Ray Barretto: El Watusi
From Charanga Moderna (Tico, 1962)

Boogaloo Con Soul
From Latino Con Soul (United Artists, 1967)

Acid + A Deeper Shade of Soul
From Acid (Fania, 1967)

From Together (Fania, 1969)

From Our Latin Thing (Fania, 1972)

Slo Flo
From Barretto Live: Tomorrow (Atlantic, 1976)

(Editor's Note: Jeff Chang and I collaborated on the following post. I write the following:)


Ray Barretto passed away on Friday from heart failure, at age 76.

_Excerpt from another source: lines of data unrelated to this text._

DFT results

formula & space group & system & functional & remark & result \\
\hline
LaIr₃ & R3̄m, no. 166 & (0001) plane strained biaxially by +1.6%, remaining dimensions unchanged & optB88-vdW & doubtful: the average over energy may be far from the value at the Fermi level itself, and can even change the other way & density of states within about 0.4 eV of the Fermi energy 0.866 states/eV per atom \\
SnSi7C4Ge4 & P3m1 & at 5 GPa & optB88-vdW & doubtful: the cells may differ in a second way, such as a distortion that only some of them made, so their differences needn't come from the stated change & density of states within about 0.4 eV of the Fermi energy 0.286 states/eV per atom \\
IrPtCo2Cu2 & P3m1 & +1% uniaxial strain along [0001] & DFT (LDA) & - & density of states within about 0.4 eV of the Fermi energy 1.047 states/eV per atom; spin polarisation in the vicinity of the Fermi level -42.41 %; largest local magnetic moment (spin contribution) 1.690 μ_B \\
In₂Ga₃AuBi₆ & P3m1, no. 156 & keeping the In₂Ga₃AuSb₆ lattice & DFT (LDA) & - & density of states within about 0.4 eV of the Fermi energy 0.265 states/eV per atom \\
Ir₃Ni₃Cd₈ & C2/m, no. 12 & - & DFT-PBEsol & - & density of states within about 0.4 eV of the Fermi energy 0.763 states/eV per atom \\
tellurium & C2/m, no. 12 & - & WC & doubtful: the k-mesh, or the interpolation on it, may be too coarse & density of states within about 0.4 eV of the Fermi energy 0.451 states/eV per atom \\
ordered W₀.₇₅Mo₀.₂₅S₃ & P4/mmm, no. 123 & - & LAK & doubtful & density of states within about 0.4 eV of the Fermi energy 0.555 states/eV per atom \\
WCr₃O₈ & Pm, no. 6 & (001) plane strained biaxially by -1.5% & DFT-r2SCAN & - & density of states within about 0.4 eV of the Fermi energy 0.278 states/eV per atom; spin polarisation in the vicinity of the Fermi level 76.82 %; largest local magnetic moment (spin contribution) 2.213 μ_B \\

With his signature, thick-rimmed glasses, Barretto never looked like what'd you expect from a king of Latin percussion: he seemed more like, well, your accountant maybe. Yet even if he never became as famous as his fellow conguero Mongo Santamaria, for many Latin music aficionados, he was just as revered, if not more, especially given a late career resurgence in the last five years. Barretto was also part of a larger wave of great percussionists to come out of New York, alongside Tito Puente, Willie Bobo and Sabu Martinez and of that bunch, none was as influential as Barretto in helping to push the Latin soul sound in the 1960s and '70s.

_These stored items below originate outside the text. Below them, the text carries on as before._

When a (10-10)-oriented surface of trigonal NbNi2TiZn2 (P-3m1) (14.7 Å film) is calculated with r²SCAN, the work function φ is 4.84 eV.
When a (010)-oriented surface of monoclinic Hf2NiP (P21/m) (5.3 Å film) is calculated with MS0, the work function φ is 3.56 eV.
When the (010) surface of Al2AsSb (R-3m) (3.8 Å film) is calculated with optB88-vdW, the work function φ is 4.89 eV.
When a (010)-oriented surface of monoclinic As2Ni3Sb2 (P21/c) (15.9 Å film) is calculated with BEEF-vdW, the work function φ is 4.85 eV.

| crystal | symmetry | system | functional | substitution energy [eV] |
|---|---|---|---|---|
| tetragonal cobalt(II) telluride (CoTe) | No. 129 | Fe<sub>Co</sub>, 1/16 substitution | rVV10 | 0.1 |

Barretto's early influences came out of the Latin jazz experimentations of the 1950s, specifically Dizzy Gillespie's "Manteca" which became one of Barretto's early hits during his years as a studio sessionist and sideman, recording for Blue Note, Riverside and Prestige. His emergence as a bandleader came with Riverside but it was his move over to George Goldner's Tico Records (the king of Latin labels until Fania came along) that yielded Barretto's first huge hit: "El Watusi".

"El Watusi" was a charanga, one of the precursors to the boogaloo - you can hear on "Watusi" how boogaloo would build on the same basic elements as the charanga: piano-lead rhythm section, hand claps, and an irresistible dance groove (albeit at a much slower tempo).

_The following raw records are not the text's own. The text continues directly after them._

monoclinic Ta₂PtTe₆ (C2/m, #12), under 2 GPa pressure by r2SCAN+D3(BJ) -> N(E) within ~0.2 eV of EF 0.393 states/eV per atom
Au7Cu2 (P-31m) by EAM (force field) -> elastic stiffness c44 30.46 GPa, Poisson's ratio from the Hill-averaged bulk and shear moduli 0.402, isotropic aggregate VP 3.450 km s⁻¹, speed of sound (shear waves, polycrystal) 1.395 km s⁻¹, Debye temperature (elastic) 186.8 K
InAl3P4 (Amm2), +2% biaxial strain in the (100) plane, other dimensions held by hybrid DFT (HSE06) -> calculated Eg 2.06 eV
monoclinic Ti₂MgN (C2/m, #12), with the lattice vectors of MgZr₂N by hybrid DFT (HSE06) -> calculated Eg 0.00 eV
trigonal Sn₂VS₄Se₂ (P3̄m1, #164) by rev-vdW-DF2 -> heat of formation -0.52 eV/atom
WHfSiGe3 (C2) by PET-OMat-S (machine-learned potential) -> GH 88.53 GPa, Hill-averaged Young's modulus 221.2 GPa, Poisson's ratio from the Hill-averaged bulk and shear moduli 0.249, isotropic aggregate VP 5.036 km s⁻¹, speed of sound (shear waves, polycrystal) 2.912 km s⁻¹, Debye temperature (elastic) 380.9 K
CaCuCl4 (I4/mcm) by MACE-MPA-0 (machine-learned potential) -> atomic volume 23.7 Å^3/atom
tetragonal Mo₂Mn₅ (I4/mmm, #139) by hybrid DFT (HSE06) (remark: doubtful) -> heat of formation 0.28 eV/atom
monoclinic HfGeSi4N8 in No. 6 by r2SCAN0 (remark: doubtful: it includes the strain energy of another functional's geometry) => energy of mixing from GeSi2N4 and HfSi2N4 in the Pm structure 22.16 meV/atom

Simulation summary

Crystal  Symmetry  Theory  Remark  Energy of formation [eV per atom]
Cu2Co8Ni  C2/m  DFT-HSE06  doubtful: the cell isn't fully relaxed  -0.10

Barretto rode the success of "El Watusi" for years: his next album for Tico was called El Watusi Man, two years later he released, Viva Watusi!. By 1967 however, Barretto had moved onto trying to capitalize on the boogaloo craze, recording his Latino Con Soul (a simple but rather genius title) for United Artists. "Boogaloo Con Soul" comes from that LP (the title is a bit redundant since, technically speaking, the "con soul" part is implicit in boogaloo songs). It's a cool tune, one of the slower boogaloos out there, especially in comparison to Joe Cuba or Pete Rodriguez's hits of the same era. It's also longer than most, clocking in just over five minutes and in that respect, many of Barretto's boogaloos nodded to his background in jazz and the longer compositions of the genre.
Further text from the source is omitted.